India faces a significant challenge in accelerating capex from current levels and from ‘traditional’ sectors
An ‘investment cliff’ appears imminent unless the government can conceptualise and award new projects in ‘new’ sectors. We analyse the scope of investments in ‘traditional’ sectors over the next few years and conclude that capex will slow from current levels.
Current investment is reasonably strong due to ongoing capex on projects approved earlier (FY2010-12). The pipeline of new projects is quite empty.
The issue is not current investment, but future investment:
Our bottom-up analysis of ongoing and proposed capex in various sectors suggests that India faces a significant challenge in accelerating capex from current levels and from ‘traditional’ sectors. Current capex is still quite robust based on several ongoing projects in the power (generation and distribution), roads and steel sectors. In our view, these sectors (and telecom) are unlikely to see investments grow at the same pace as was seen over FY2009-12.
RBI data suggest a rather empty pipeline; 12th Five-Year Plan assumptions seem optimistic:
Data of capex based on projects sanctioned by banks and financial institutions show a dramatic fall in FY2012 compared with FY2010-11. This is likely to result in a slowdown in capex beyond the ongoing capex for projects approved in the past. The 12th Five-Year Plan assumption of $1 trillion capex, which relies heavily on large capex (1.5-3 times 11th Five-Year Plan figures) in ‘traditional’ sectors (power, roads, telecom), appears quite optimistic to us.

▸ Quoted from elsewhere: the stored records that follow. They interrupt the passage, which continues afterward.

Relaxed surfaces of Pt4Ga3Ge5 (P-43m)

Miller indices refer to the conventional cell with roughly a = 6.0 Å. A slab's termination, or an adsorbate's site, needn't be the most stable one. Unless it was free, the lattice is the bulk crystal's, which may come from another functional.

A (111) slab (9 Ga, 15 Ge and 12 Pt atoms), relaxed in r2SCAN with the first 12 atoms held:
36
Lattice="8.4504 0 0 4.2252 7.3182 0 0 0 22.8446" pbc="T T F"
Ge 2.113 1.22 10.56
Ge 6.338 1.22 10.56
Ge 4.225 4.879 10.56
Ge 8.45 4.879 10.56
Pt 4.225 2.439 11.428
Pt 8.45 2.445 11.42
Pt 6.342 6.096 11.42
Pt 10.558 6.096 11.42
Ge 0 0 12.285
Ga 4.225 0 12.285
Ga 2.113 3.659 12.285
Ga 6.338 3.659 12.285
Ge 6.353 3.668 7.172
Ge 10.548 3.668 7.172
Ge 8.45 7.301 7.172
Ge 0 0 7.253
Pt 2.122 1.225 7.98
Pt 6.328 1.225 7.98
Pt 4.225 4.868 7.98
Pt 8.45 4.879 8.016
Ge 4.225 2.439 8.8
Ga 8.45 2.433 8.807
Ga 6.332 6.102 8.807
Ga 10.568 6.102 8.807
Ge 4.225 2.439 14.017
Ge 8.45 2.473 14.045
Ge 6.367 6.082 14.045
Ge 10.534 6.082 14.045
Pt 0 0 14.827
Pt 6.359 3.672 14.858
Pt 10.541 3.672 14.858
Pt 8.45 7.293 14.858
Ga 2.113 1.22 15.624
Ga 6.337 1.22 15.624
Ga 4.225 4.878 15.624
Ge 8.45 4.879 15.788

A (221) slab (18 Ga, 30 Ge and 24 Pt atoms), relaxed in r2SCAN with the first 28 atoms held:
72
Lattice="8.4504 0 0 4.2252 12.6756 0 0 0 26.1706" pbc="T T F"
Ge 4.225 4.225 11.094
Ga 8.45 4.225 11.094
Ge 6.338 10.563 11.094
Ge 10.563 10.563 11.094
Pt 4.225 11.976 11.588
Pt 8.45 11.973 11.597
Ga 2.113 0.704 12.089
Ga 6.338 0.704 12.089
Ge 4.225 7.042 12.089
Ge 8.45 7.042 12.089
Pt 6.342 8.447 12.586
Pt 10.558 8.447 12.586
Ge 2.113 3.521 13.085
Ge 6.338 3.521 13.085
Ge 4.225 9.859 13.085
Ga 8.45 9.859 13.085
Pt 4.225 4.931 13.589
Pt 8.45 4.934 13.58
Ge 0 0 14.081
Ge 4.225 0 14.081
Ga 2.113 6.338 14.081
Ga 6.338 6.338 14.081
Pt 2.117 1.405 14.578
Pt 6.333 1.405 14.578
Ga 4.225 2.817 15.077
Ge 8.45 2.817 15.077
Ge 6.338 9.155 15.077
Ge 10.563 9.155 15.077
Ge 6.32 11.981 7.218
Ge 10.584 11.98 7.22
Pt 4.226 0.635 7.778
Pt 8.453 0.671 7.794
Ga 2.127 2.094 8.134
Ga 6.326 2.089 8.138
Ge 8.451 8.409 8.191
Ge 4.226 8.455 8.272
Pt 6.352 9.829 8.625
Pt 10.55 9.826 8.626
Ge 2.096 4.922 9.02
Ge 6.352 4.923 9.023
Ga 4.226 11.199 9.114
Ge 8.452 11.191 9.104
Pt 4.226 6.277 9.588
Pt 8.45 6.279 9.584
Ge 4.223 1.439 10.137
Ga 6.344 7.704 10.087
Ga 10.558 7.702 10.089
Ge 8.45 1.453 10.162
Pt 2.119 2.852 10.637
Pt 6.332 2.852 10.636
Pt 8.45 10.539 15.528
Pt 4.225 10.552 15.505
Ga 6.339 11.895 15.967
Ga 10.563 11.894 15.968
Ge 4.222 5.685 16.104
Ge 8.448 5.69 16.102
Pt 6.345 7.121 16.603
Pt 10.552 7.121 16.603
Ge 2.143 2.048 17.113
Ge 6.302 2.048 17.112
Ga 4.226 8.492 17.204
Ge 8.45 8.515 17.245
Pt 4.223 3.474 17.532
Pt 8.449 3.457 17.514
Ga 2.105 4.895 17.884
Ga 6.344 4.894 17.88
Ge 4.221 11.087 18.101
Ge 8.447 11.051 18.158
Pt 6.365 12.504 18.347
Pt 10.53 12.505 18.348
Ga 8.449 1.194 18.746
Ge 4.223 1.269 18.929

A (110) slab (9 Ga, 15 Ge and 12 Pt atoms), relaxed in r2SCAN with the first 12 atoms held:
36
Lattice="5.9753 0 0 0 8.4504 0 0 0 24.7875" pbc="T T F"
Ge 0 0 11.335
Ge 2.988 0 11.335
Pt 4.478 2.117 11.335
Ga 0 4.225 11.335
Ge 2.988 4.225 11.335
Pt 4.478 6.333 11.335
Ge 0 2.113 13.448
Ga 2.988 2.113 13.448
Pt 1.497 4.225 13.443
Ge 0 6.338 13.448
Ga 2.988 6.338 13.448
Pt 1.497 0 13.452
Ge 0.035 4.225 7.031
Ge 2.896 4.225 6.987
Ge 2.981 0 7.052
Ga 5.856 0 7.216
Pt 4.444 2.145 7.223
Pt 4.444 6.305 7.223
Pt 1.492 0 9.225
Ga 2.944 2.112 9.215
Ge 5.97 2.16 9.197
Pt 1.498 4.225 9.24
Ga 2.944 6.339 9.215
Ge 5.97 6.29 9.197
Ge 3.014 0 15.55
Ga 5.94 0 15.558
Pt 4.502 2.117 15.563
Ge 2.99 4.225 15.571
Ge 5.936 4.225 15.569
Pt 4.502 6.334 15.563
Pt 1.465 0 17.543
Ga 2.922 2.122 17.616
Pt 1.432 4.225 17.553
Ga 2.922 6.328 17.616
Ge 5.954 2.091 17.806
Ge 5.954 6.359 17.806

New sectors and new ideas the need of the country:
We believe India will need to explore new infrastructure projects to increase productivity and address specific challenges in the economy. We see (1) an energy deficit, (2) poor internal connectivity (limited integration of roadways, railways and waterways) and (3) low quality of urban infrastructure as big challenges for the economy. New projects in these segments can address the challenges, improve productivity and sustain the investment cycle.
Financing and execution challenges can be addressed through innovative solutions:
We believe India will have to explore funding options beyond normal lending by banks to finance infrastructure projects. (1) Use of divestment proceeds to meet the government’s equity or viability gap for public-private partnership (PPP) projects, (2) special infrastructure taxes (pay-before-use) or tolls (pay-and-use), (3) insurance and pension funds and (4) long-term corporate bonds are alternatives and can complement funding by banks.